In this case, Tennessee Riverkeeper brought suit against 3M, which owns and operates a manufacturing plant in Decatur, Alabama that formerly used the chemicals in its processes. The Plaintiff also named as Defendants BFI and the City of Decatur, both of which own landfills in the area where wastes containing PFOA and PFOS were disposed and, allegedly, not comprehensively contained.
At the time of suit, each Defendant had existing state or federal environmental permits or agreements addressing operations and corrective actions at its facility that it argued precluded the suit.

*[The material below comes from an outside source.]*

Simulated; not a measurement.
{"formula": "BeAlSiO4(OH)", "space_group": "P2_1/c", "property": "band gap under pressure", "method": {"name": "r²SCAN, from cells of slightly less and more volume with the shape and atoms relaxed, at 0 K", "program": "dft", "known_error": "In our tests of r²SCAN on nine mostly stiff crystals without moments, the gap's dE/d ln V was on average 1.0 eV from the measured one and its dE/dP 7 meV per GPa, though a soft crystal's error per GPa can be many times that."}, "notes": ["The remaining notes are on the crystal's structure and ground state.", "The gap in r²SCAN is typically 20 to 30% too narrow, by our tests."], "values": {"gap_slope_with_pressure_meV_per_GPa": 46.2, "gap_slope_with_log_volume_eV": -7.22, "least_direct_gap_slope_with_log_volume_eV": -7.28, "hydrostatic_bulk_modulus_GPa": 156}, "measured": ["Measured: bulk modulus 159 GPa (euclase, single crystal, isothermal, pressure derivative assumed 4, static compression)."], "structure": {"cell": {"a": 4.632, "b": 14.328, "c": 4.778, "beta": 100.26}, "sites": [["Be", "4e", 0.043, 0.1989, 0.3262], ["Al", "4e", 0.4574, 0.555, 0.2486], ["H", "4e", 0.512, 0.2043, 0.4783], ["Si", "4e", 0.0362, 0.6004, 0.6771], ["O", "4e", 0.0261, 0.7002, 0.8434], ["O", "4e", 0.1517, 0.6229, 0.3789], ["O", "4e", 0.2631, 0.5324, 0.8815], ["O", "4e", 0.2891, 0.0532, 0.8991], ["O", "4e", 0.3789, 0.168, 0.3418]], "relaxed_in": "r²SCAN", "starting_structure": "a measured one from the Crystallography Open Database"}, "ground_state": {"method": "r²SCAN", "program": "dft", "energy_above_hull_meV_per_atom": 0, "band_gap_eV": 6.35, "magnetic_order": "none"}, "notes_on_the_results": {"notes": ["With 2% less and more volume (steps of 0.02 in ln V), and the shape and atoms relaxed, the pressure changes by +3.22 and −3.03 GPa, which is a bulk modulus of 156 GPa. Each 1% of volume changes a by 0.32%, b by 0.41% and c by 0.29%, and the angles too.", "The r²SCAN gap changes by +146 meV when squeezed and by −142 meV when stretched, so dE/d ln V is −7.22 eV and dE/dP is 46.2 meV per GPa.", "The least direct gap changes by +147 meV when squeezed and by −144 meV when stretched, so its dE/d ln V is −7.28 eV and its dE/dP is 46.6 meV per GPa."]}, "run_times": {"this_property": ["r²SCAN relaxation in a fixed cell, 7 runs (36 atoms, 120 k-points): from 25 s (4 steps) to 40 s (6 steps) on 16 vCPUs (AMD EPYC), summing to 3.8 min.", "r²SCAN single point with band energies, 3 runs (36 atoms, 30 k-points, bands at 42 k-points): 8 to 15 s each on 16 vCPUs (AMD EPYC), summing to 34 s.", "Together these used 69 vCPU-minutes."]}}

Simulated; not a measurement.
{"formula": "Bi6SbO12", "space_group": "R-3", "property": "electric field gradients and quadrupole couplings", "method": {"name": "r²SCAN", "program": "dft", "known_error": "In our tests on 74 crystals, 83 quadrupole couplings of various elements lay typically 10% from the measured ones, and within 25% four times in five, though small ones can be far off."}, "notes": ["The gradients are for atoms at rest. Vzz is the tensor's principal value of largest size. A coupling is the size of eQVzz/h, for the isotope's tabulated quadrupole moment Q (Stone, IAEA, INDC(NDS)-0833, 2021, and for Bi arXiv:2503.19488). A site's number counts its element's sites in the structure's order. The gradients are calculated with harder PAW data than usual, which can change the gradients at elements other than Bi by about a tenth.", "Spin–orbit coupling is left out, which can move the gradients at and beside Bi and Sb. In our tests it moved some heavy elements' by next to nothing, and Bi's in Bi₂Se₃ by over half."], "caution": "Some of these results are doubtful; see the notes after them.", "values": {"sites": {"Bi": {"Vzz_1e21_V_per_m2": -18.1, "asymmetry": 0.89, "Vzz_axis": "at 49° to its shortest bond (to O)", "isotope": "209Bi", "quadrupole_coupling_size_MHz": 185, "highest_NQR_line_MHz": 28.7}, "Sb": {"Vzz_1e21_V_per_m2": 1.96, "asymmetry": 0.0, "isotope": "121Sb", "quadrupole_coupling_size_MHz": 25.7, "highest_NQR_line_MHz": 7.71}, "O1": {"Vzz_1e21_V_per_m2": -6.16, "asymmetry": 0.69, "isotope": "17O", "quadrupole_coupling_size_MHz": 3.82, "highest_NQR_line_MHz": 1.06}, "O2": {"Vzz_1e21_V_per_m2": 9.24, "asymmetry": 0.42, "isotope": "17O", "quadrupole_coupling_size_MHz": 5.72, "highest_NQR_line_MHz": 1.66}}}, "structure": {"cell": {"a": 10.328, "c": 9.416}, "sites": [["Bi", "18f", 0.0469, 0.2425, 0.66], ["Sb", "3a", 0, 0, 0], ["O", "18f", 0.0388, 0.2046, 0.3882], ["O", "18f", 0.045, 0.1802, 0.8843]], "relaxed_in": "r²SCAN", "starting_structure": "a calculated one from the Alexandria database"}, "ground_state": {"method": "r²SCAN", "program": "dft", "energy_above_hull_meV_per_atom": 56, "magnetic_order": "none"}, "notes_on_the_results": {"notes": ["By Löwdin's projections, Bi's p orbital along the axis of Vzz holds 0.59 electrons, and the two across it 0.52 each on average. These counts move charge from anions to cations, so they compare only between sites with like neighbours, and to about 0.03 electron. In our tests an imbalance of under 0.2 electron followed the gradient poorly.", "At Sb, O1 and O2, a coarser mesh of k-points may change the gradient by up to a quarter, or by 0.04 × 10²¹ V/m² where it is small.", "Where the asymmetry is near 1, Vzz's sign and axis say little.", "The remaining notes are on the crystal's structure and ground state.", "The ground state's Fermi level lies about 0.1 eV below a gap of about 3.0 eV, with 1 hole between them for every 19 atoms."]}, "run_times": {"this_property": ["r²SCAN single point with electric field gradients, 2 runs (19 atoms, 800 eV cutoff): 34 s (325 k-points) and 64 s (800 k-points) on 16 vCPUs (AMD EPYC).", "r²SCAN single point (19 atoms, 325 k-points): 16 s on 16 vCPUs (AMD EPYC).", "Together these used 30 vCPU-minutes."]}}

In each case, however, the Court held that at this stage it could not conclusively determine that any of the Defendants’ existing regulatory obligations were sufficiently duplicative of the relief that Tennessee Riverkeeper sought such that the suit should be barred.
3M argued that its ongoing Remedial Action Agreement with the Alabama Department of Environmental Management (“ADEM”), which addresses groundwater treatment, monitoring, and migration prevention at its facility, rendered the suit moot to the extent that it sought duplicative or conflicting relief. The Court rejected the argument, identifying seven areas in which the Plaintiff may be seeking relief different or more stringent relief under RCRA than 3M’s outstanding agreement with ADEM.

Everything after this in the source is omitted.